▸ **Work request**
List every file extension that the passage on Graphext dataset uploads gives in parentheses after a format name.
------ Provided passage
Graphext allows upload of datasets in various file formats. For Graphext to know which importer to use, the filename's extension much match the kind of data it contains. The following is a list of supported formats, see below for further details regarding what we expect in each case.

  • CSV (.csv, .tsv)
    Comma-separated values. Tries to automatically detect the actual separator (comma, semi-colon, tab, etc.) as well as the file encoding (we recommend UTF-8).
  • JSON (.json)
    Automatically detects 3 supported JSON formats (JSON Lines, list-of-rows, object-of-columns).
  • Excel (.xlsx)
    Data needs to be on the first sheet and must represent a simple table (no initial headers etc.).
  • SPSS (.sav)
    Data will be imported with column names, types, labels etc. as specified in the file.
  • GML (.gml)
    The Graph Modelling Language format let's you import data already representing a graph/network.
  • Arrow (.arr)
------------
------ Available data
Simulation summary

Fe-Ga compound Fe8Ga in I4/mmm by PBEsol+DMFT → computed band gap 0.0 eV
Ba4Mg4Cu3Ag in I4mm by DFT-r2SCAN → V/N 31 Å3/atom
1T-HfS2 in P-3m1, at 3 GPa by PET-MAD-S 1.6+D3(BJ) (machine-learned potential) → V/N 21 Å3/atom
AgNCO in P21/m by HSE06+D3 → computed minimum direct energy gap 4.648 eV
1T-HfSe2 in P-3m1, at 1 GPa by rev-vdW-DF2 → softest optical mode frequency at q = 0 (negative if unstable) 95.83 cm-1, Tr(κL)/3 at 300 K 8.215 W/(m K), phonon thermal conductivity κph in the plane normal to c at 300 K 10.85 W/(m K), c-axis lattice thermal conductivity at 300 K 2.950 W/(m K), average κL at 300 K (isotopically pure) 8.320 W/(m K)
hafnium zirconium titanium sulfide (HfZrTiS6) in R3 by SCAN+rVV10 → V/N 21 Å3/atom
Ti-Au-Zn-Al compound TiAuZnAl in F-43m by DFT-HSE06 → computed band gap 0.0 eV
sodium potassium tantalum sulfide (NaKTa2S4) in P-3m1 by PET-MAD-S 1.6 (machine-learned potential) → softest optical mode frequency at q = 0 (negative if unstable) 42.19 cm-1, Tr(κL)/3 at 300 K 12.32 W/(m K), phonon thermal conductivity κph in the plane normal to c at 300 K 16.66 W/(m K), c-axis lattice thermal conductivity at 300 K 3.653 W/(m K), average κL at 300 K (isotopically pure) 12.42 W/(m K)
hafnium vanadium germanide (HfVGe) in P4/nmm by DFT-PBEsol → D(E) averaged from about 0.4 eV below to about 0.4 eV above EF 0.452 states/eV per atom
magnesium copper indium sulfide (MgCu2In2S5) in Cm, (010) biaxial strain, ε = +3% by DFT-r2SCAN → length of lattice vector a 21.11 Å, b-axis lattice constant 3.868 Å, lattice constant c 5.676 Å, ρ 4.026 g/cm³, average nearest-neighbor distance ⟨dNN⟩ 2.387 Å, minimum first-shell distance around In 2.478 Å
Rb-Cs-Au-Bi compound RbCsAuBi in Ama2 by DFT-HSE06 (remark: doubtful) → hole conductivity effective mass (directional harmonic mean) 1.478 m_e
Na2ThAs2 in P-3m1 by DFT-r2SCAN → softest optical mode frequency at q = 0 (negative if unstable) 103.9 cm-1
Al7P5As2 in R3m by DFT-PBEsol → softest optical mode frequency at q = 0 (negative if unstable) 48.26 cm-1, average high-frequency dielectric constant 8.625, Tr(κL)/3 at 300 K 38.38 W/(m K), phonon thermal conductivity κph in the plane normal to c at 300 K 46.11 W/(m K), c-axis lattice thermal conductivity at 300 K 22.91 W/(m K), average κL at 300 K (isotopically pure) 38.38 W/(m K)
Cs2SI2Cl2Br2 in Fmmm by DFT-PBEsol → G_VRH 7.97 GPa, VRH-averaged elastic modulus E 20.49 GPa, largest normal-mode wavenumber at the simulation cell's Brillouin-zone center 281.4 cm-1, νH 0.285, longitudinal wave speed cL in a polycrystal 2.478 km/s, transverse wave speed cT in a polycrystalline solid 1.359 km/s
YRh2Zn3 in P6/mmm by SevenNet-l3i5 (machine-learned potential) → B0 126 GPa
AgHSe in Aem2 by DFT (LDA) → V/N 18 Å3/atom
CaBe3 in P63/mmc by DFT-PBEsol → V/N 16 Å3/atom
Rh-Ir-Al compound Rh3IrAl4 in P4/mmm by WC → V/N 13 Å3/atom
magnesium zinc iodide (Mg2ZnI6) in C2/m by PET-OMat-S+D3(BJ) (machine-learned potential) → softest optical mode frequency at q = 0 (negative if unstable) 44.15 cm-1
rhombohedral BiBaO3, (11-20) biaxial strain, ε = +2.25% by DFT-PBEsol (remark: doubtful: the cells may differ in a second way, such as a distortion that only some of them made, so their differences needn't come from the stated change) → softest optical mode frequency at q = 0 (negative if unstable) 49.65 cm-1
indium gallium aluminum nitride (InGaAl3N5) in Imm2 by DFT-r2SCAN → ρ 4.828 g/cm³, average nearest-neighbor distance ⟨dNN⟩ 1.935 Å, length of lattice vector a 3.191 Å, b-axis lattice constant 3.192 Å, lattice constant c 22.66 Å, mean bond length between the N site and its 4 nearest neighbours 1.960 Å
Ag-Cu-Sn compound AgCuSn in I4mm by DFT (LDA) (remark: doubtful) → average Fermi velocity 10.73 10⁵ m/s
K2Na2PbO4 in C2/m by DFT-PBEsol → formation energy per atom -1.3 eV per atom
awaruite (FeNi3) by DFT-HSE06 → computed band gap 0.0 eV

{"compound": "GaAl3O6", "space_group": "Cm", "system": "+2% uniaxial strain parallel to [100]", "method": "DFT-PBE", "mean electron effective mass [electron masses]": 0.35}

Calculated properties

| Formula | Theory | Result |
|---|---|---|
| 10^19.8 cm⁻³ Na-doped SnS from growth at 600 °C and anion share 0.3 | VASP (PBEsol with hybrid band edges) | log₁₀(p/cm⁻³) 19.80; acceptor transition level relative to the VBM 0.00140 eV; log10(compensating charge concentration [cm^-3]) 17.05; decimal logarithm of the solubility in atoms per cubic centimetre 20.18; dopant chemical potential relative to saturation -0.154 eV |
| 10^19.3 cm⁻³ Zn-doped GaAs from growth at 1000 °C and anion share 0.5 | Our DFT code (r2SCAN) | log₁₀(p/cm⁻³) 19.30; log10(compensating charge concentration [cm^-3]) 14; decimal logarithm of the solubility in atoms per cubic centimetre 20.75; dopant chemical potential relative to saturation -0.853 eV |
| WSe2, doped with 10^20.7 cm⁻³ Nb, grown at 1100 °C with anion share 0.3 and 10^−3.5 bar of hydrogen, annealed at 425 °C | Our DFT code (r2SCAN) | log₁₀(p/cm⁻³) 20.70; acceptor transition level relative to the VBM 0.0823 eV; decimal logarithm of the solubility in atoms per cubic centimetre 21.08; dopant chemical potential relative to saturation -0.265 eV |
| 10^18.8 cm⁻³ Be-doped GaAs from growth at 600 °C and anion share 0.6 | Our DFT code (r2SCAN) | log₁₀(p/cm⁻³) 18.80; decimal logarithm of the solubility in atoms per cubic centimetre 20.48; dopant chemical potential relative to saturation -0.676 eV |
| CuI, doped with 10^16 cm⁻³ S, grown at 350 °C with anion share 0.7 | VASP (PBEsol with hybrid band edges) | log₁₀(p/cm⁻³) 19.07; acceptor transition level relative to the VBM 0.327 eV; log10(compensating charge concentration [cm^-3]) 18.17; decimal logarithm of the solubility in atoms per cubic centimetre 18.22; dopant chemical potential relative to saturation -0.140 eV |
| 10^17.9 cm⁻³ P-doped ZnTe from growth at 475 °C and anion share 0.45 | Our DFT code (r2SCAN) | log₁₀(p/cm⁻³) 17.78; acceptor transition level relative to the VBM 0.0447 eV; dopant chemical potential relative to saturation -0.409 eV |
| 10^20.7 cm⁻³ Nb-doped WS2 from growth at 700 °C and anion share 1 | Our DFT code (r2SCAN) | log₁₀(p/cm⁻³) 20.70; dopant chemical potential relative to saturation 0.203 eV |
| 4H-SiC with aluminum doping of 10^20.4 cm⁻³ for a growth temperature of 2200 °C and an anion share of 1 | VASP (PBEsol with hybrid band edges) | log₁₀(p/cm⁻³) 18.08; log10(compensating charge concentration [cm^-3]) 18.35; dopant chemical potential relative to saturation 0.0354 eV |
------------
▸ **Expected answer**
.csv, .tsv, .json, .xlsx, .sav, .gml, .arr